MEET JACK, CALUM AND ROBBIE HUDSON – three brothers born in the English pie-eating county called Yorkshire. As kids, they loved nothing more than exploring the outdoors together, kayaking with seals and porpoises in Scottish lochs or paddling with Snappy, their big inflatable crocodile, off the beaches of Devon.

As they reached adulthood they noticed that folk, including themselves, were increasingly detached from the natural world. Working in cities (London and Berlin)  they felt the weight the urban grind – the common monotony of an office-based nine-to-five. They each felt that they needed to do something to break free and the Wild Swimming Brothers were born. They decided to commit themselves to a wild swimming adventure –  and set out to explore the world through wild swimming.

They’ve swum all over the world from the dense tropical jungles of Venezuela to the winding rivers of Indonesia, from glacial Himalayan mountain pools to the wadis of Morocco. As brothers, they’ve swum on 6 continents and their biggest journeys to date have been:

CORRYVRECKAN aka the world’s third largest maelstrom, off the west coast of Argyll, where a collision of tidal pathways intersects and sends manic waves to smash against the jagged, limpet-studded rocks that edge the Isle of Jura. There’s less than one hundred people who’ve actually made this crossing, which makes it pretty special.

THE RIVER EDEN this 9 day/90 mile expedition was a chance for the brothers to revisit the spots they loved as kids, from the peaty bogs and gorges of Black Fell Moss, down the steep dale of Mallerstang to the the squelching tidal flats of England’s eastern coast, where the Eden joins the River Esk and enters the Solway Firth.
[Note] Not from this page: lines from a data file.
Relaxed structures: Sc4InN5

In Sc4InN5, one In atom in 4 was replaced by Al or Sn. All runs used one cell of 40 atoms, in which the atoms and the lattice relaxed.

Al substituting for In in Sc4InN5 (I4/m), 1 in 4, relaxed in r2SCAN (VASP):
{"group": "I4/m", "cell": {"a": 10.101, "c": 9.026}, "sites": [["Al", "2a", 0, 0, 0], ["In", "2b", 0, 0, 0.5], ["In", "4d", 0, 0.5, 0.25], ["N", "4c", 0, 0.5, 0], ["N", "4e", 0, 0, 0.2315], ["N", "8h", 0.0965, 0.8026, 0], ["N", "8h", 0.1005, 0.7949, 0.5], ["N", "16i", 0.1023, 0.2934, 0.2511], ["Sc", "8h", 0.1001, 0.2976, 0], ["Sc", "8h", 0.1002, 0.3, 0.5], ["Sc", "16i", 0.0992, 0.8015, 0.2475]]}

Al substituting for In in Sc4InN5 (I4/m), 1 in 4, relaxed in PBEsol (Quantum ESPRESSO):
{"group": "I4/m", "cell": {"a": 10.017, "c": 8.945}, "sites": [["Al", "2a", 0, 0, 0], ["In", "2b", 0, 0, 0.5], ["In", "4d", 0, 0.5, 0.25], ["N", "4c", 0, 0.5, 0], ["N", "4e", 0, 0, 0.2322], ["N", "8h", 0.0968, 0.8013, 0], ["N", "8h", 0.1007, 0.7935, 0.5], ["N", "16i", 0.1026, 0.2924, 0.2511], ["Sc", "8h", 0.1001, 0.2978, 0], ["Sc", "8h", 0.1005, 0.3002, 0.5], ["Sc", "16i", 0.0992, 0.8014, 0.2479]]}

Sn substituting for In in Sc4InN5 (I4/m), 1 in 4, relaxed in r2SCAN (VASP):
{"group": "I4/m", "cell": {"a": 10.142, "c": 9.077}, "sites": [["In", "2b", 0, 0, 0.5], ["In", "4d", 0, 0.5, 0.25], ["N", "4c", 0, 0.5, 0], ["N", "4e", 0, 0, 0.2425], ["N", "8h", 0.0987, 0.7997, 0], ["N", "8h", 0.1008, 0.7952, 0.5], ["N", "16i", 0.1025, 0.2945, 0.2506], ["Sc", "8h", 0.1002, 0.3003, 0], ["Sc", "8h", 0.1002, 0.2992, 0.5], ["Sc", "16i", 0.1003, 0.7983, 0.2507], ["Sn", "2a", 0, 0, 0]]}

Sn substituting for In in Sc4InN5 (I4/m), 1 in 4, relaxed in PBEsol (Quantum ESPRESSO):
{"group": "I4/m", "cell": {"a": 10.057, "c": 8.996}, "sites": [["In", "2b", 0, 0, 0.5], ["In", "4d", 0, 0.5, 0.25], ["N", "4c", 0, 0.5, 0], ["N", "4e", 0, 0, 0.2433], ["N", "8h", 0.0992, 0.7983, 0], ["N", "8h", 0.101, 0.7942, 0.5], ["N", "16i", 0.1027, 0.2936, 0.2506], ["Sc", "8h", 0.1002, 0.3003, 0], ["Sc", "8h", 0.1003, 0.2992, 0.5], ["Sc", "16i", 0.1003, 0.7982, 0.2508], ["Sn", "2a", 0, 0, 0]]}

SALTSTRAUMEN and MOSKSTRAUMEN whirlpools in Norway. Swirling violently above the Arctic Circle, on the edge of the Lofoten Islands, they possess the strongest and fastest tidal currents in the world. Made famous by Edgar Allan Poe’s A Descent into the Maelstrom and featured in the climax of Jules Verne’s Twenty Thousand Leagues Under the Sea, they are truly the stuff of literary legend.